International law and the refugee experience continued to be important sites of Black political thought in the civil rights era. The central position of Malcolm X’s Organization for Afro-American Unity (OAAU) was that international human rights, rather than civil rights, was the proper line of struggle for the Black freedom movement. X believed that, as United Nations membership opened up to independent African and Asian nations, U.S. activists could form an international bloc to charge the U.S. with human rights violations before the “world court” (presumably The Hague). To prove this strategy could be effective, X pointed to growing UN momentum on a number of humanitarian issues, especially Apartheid (refugees from which profoundly inspired his thinking), but also multiple refugee crises of the postwar period such as post-1948 Arab refugees and Jewish Soviet citizens seeking emigration.
The OAAU’s international strategy built on multiple genealogies of Pan-African thought. However, their Human Rights/UN focus also owed much to the transnational exiles who constituted its founding membership on both sides of the Atlantic. In Ghana, OAAU organizer Maya Angelou recruited from a whole community of African and African American radicals then taking refuge under Kwame Nkrumah’s government. Back in New York, X relied on organizers like the Afro-Cuban refugee Carlos Moore who worked to make organizational ties to the revolutionary governments in both Cuba and the Democratic Republic of Congo. The Black Refugee Tradition has always been informed by a transnational search for justice on the understanding that racism and justice cannot coexist. Like enslaved freedom-seekers in an earlier period, the OAAU sought to advance Black political goals suppressed at home with the help of patron states abroad.

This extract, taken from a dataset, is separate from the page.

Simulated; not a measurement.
{"formula": "Ag4SCl2", "space_group": "P2_1/m", "property": "spin–orbit splittings at the band edges", "method": {"name": "r²SCAN with spin–orbit coupling", "program": "dft", "known_error": "In our tests on 11 semiconductors with no atom heavier than tellurium, r²SCAN's split-off energies were typically 5% under the measured ones (in Carrier and Wei, arXiv:cond-mat/0403409), while its gaps are usually too narrow, and its spin splittings have had only one test against measurement (Sakano et al., arXiv:1205.3005)."}, "notes": ["The bands, and so the gap, were made self-consistent with spin–orbit coupling, with no atom moved.", "The crystal has an inversion, which with time reversal keeps every level twofold, so no band's spins are split.", "Coordinates of k are in the reciprocal axes of the conventional cell.", "The remaining notes are on the crystal's structure and ground state.", "r²SCAN+rVV10 puts Cu's and Ag's filled d levels too high, so such a compound's gap is typically 0.6 to 1.1 eV too narrow, and can close."], "caution": "The crystal's structure or ground state is in some doubt; see the notes after the results.", "values": {"r²SCAN_gap_without_the_coupling_eV": 0.99, "r²SCAN_gap_with_the_coupling_eV": 0.99, "valence_top_at": "near k = (0.46, 0, −0.63)", "conduction_bottom_at": "Γ", "valence_spin_splitting_meV": 0, "valence_spin_splitting_coefficient_α_eV_Å": 0, "conduction_spin_splitting_meV": 0, "conduction_spin_splitting_coefficient_α_eV_Å": 0}, "structure": {"cell": {"a": 5.708, "b": 6.238, "c": 8.944, "beta": 106.23}, "sites": [["Ag", "2e", -0.076, 0.25, 0.1224], ["Ag", "2e", 0.4512, 0.25, 0.1763], ["Ag", "4f", 0.2014, 0.4859, 0.3921], ["S", "2e", 0.8375, 0.25, 0.3724], ["Cl", "2e", 0.1416, 0.25, 0.9234], ["Cl", "2e", 0.5173, 0.25, 0.6801]], "relaxed_in": "r²SCAN+rVV10", "starting_structure": "a calculated one from the Alexandria database"}, "ground_state": {"method": "r²SCAN+rVV10", "program": "dft", "energy_above_hull_meV_per_atom": 74, "magnetic_order": "none"}, "notes_on_the_results": {"notes": ["Without the coupling, neither edge is a threefold level that lies clear of the other bands, so no split-off energy is given.", "The remaining notes are on the crystal's structure and ground state.", "The crystal's relaxation moved far from the starting structure."]}, "run_times": {"this_property": ["r²SCAN single point (14 atoms, 30 k-points): 11 s on 4 vCPUs (Intel Xeon).", "r²SCAN single point (14 atoms, 140 k-points): 11 s on 16 vCPUs (Intel Xeon).", "r²SCAN single point with band energies (14 atoms, 30 k-points, bands at 100 k-points): 10 s on 16 vCPUs (Intel Xeon).", "r²SCAN single point with band energies (14 atoms, 30 k-points, bands at 21 k-points): 19 s on 4 vCPUs (Intel Xeon).", "r²SCAN+SOC single point with band energies (14 atoms, 30 k-points, with a search for the band edges over many further k-points): 22 s on 16 vCPUs (Intel Xeon).", "Together these used 13 vCPU-minutes."]}}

The struggle of undocumented Black migrants today continues the Black Refugee Tradition. From Cameroon to Haiti, they are using internationally recognized rights to asylum to attempt to free themselves from western-supported neocolonial governments only to find those rights ignored at the U.S. border. Organizations such as the UndocuBlack Network and Haitian Bridge Alliance are calling on the Biden administration stop the deportations and open a path to citizenship for migrants, but President Biden so far seems unlikely to substantively reverse Trump’s detention/deportation policies. Refugee liberation will, therefore, require a broad and committed political struggle. It will require greater connection between Black Lives Matter activists and activists who focus on border freedom and the struggle of undocumented migrants. It will require remembering that the Black freedom movement has always been transnational in its scope.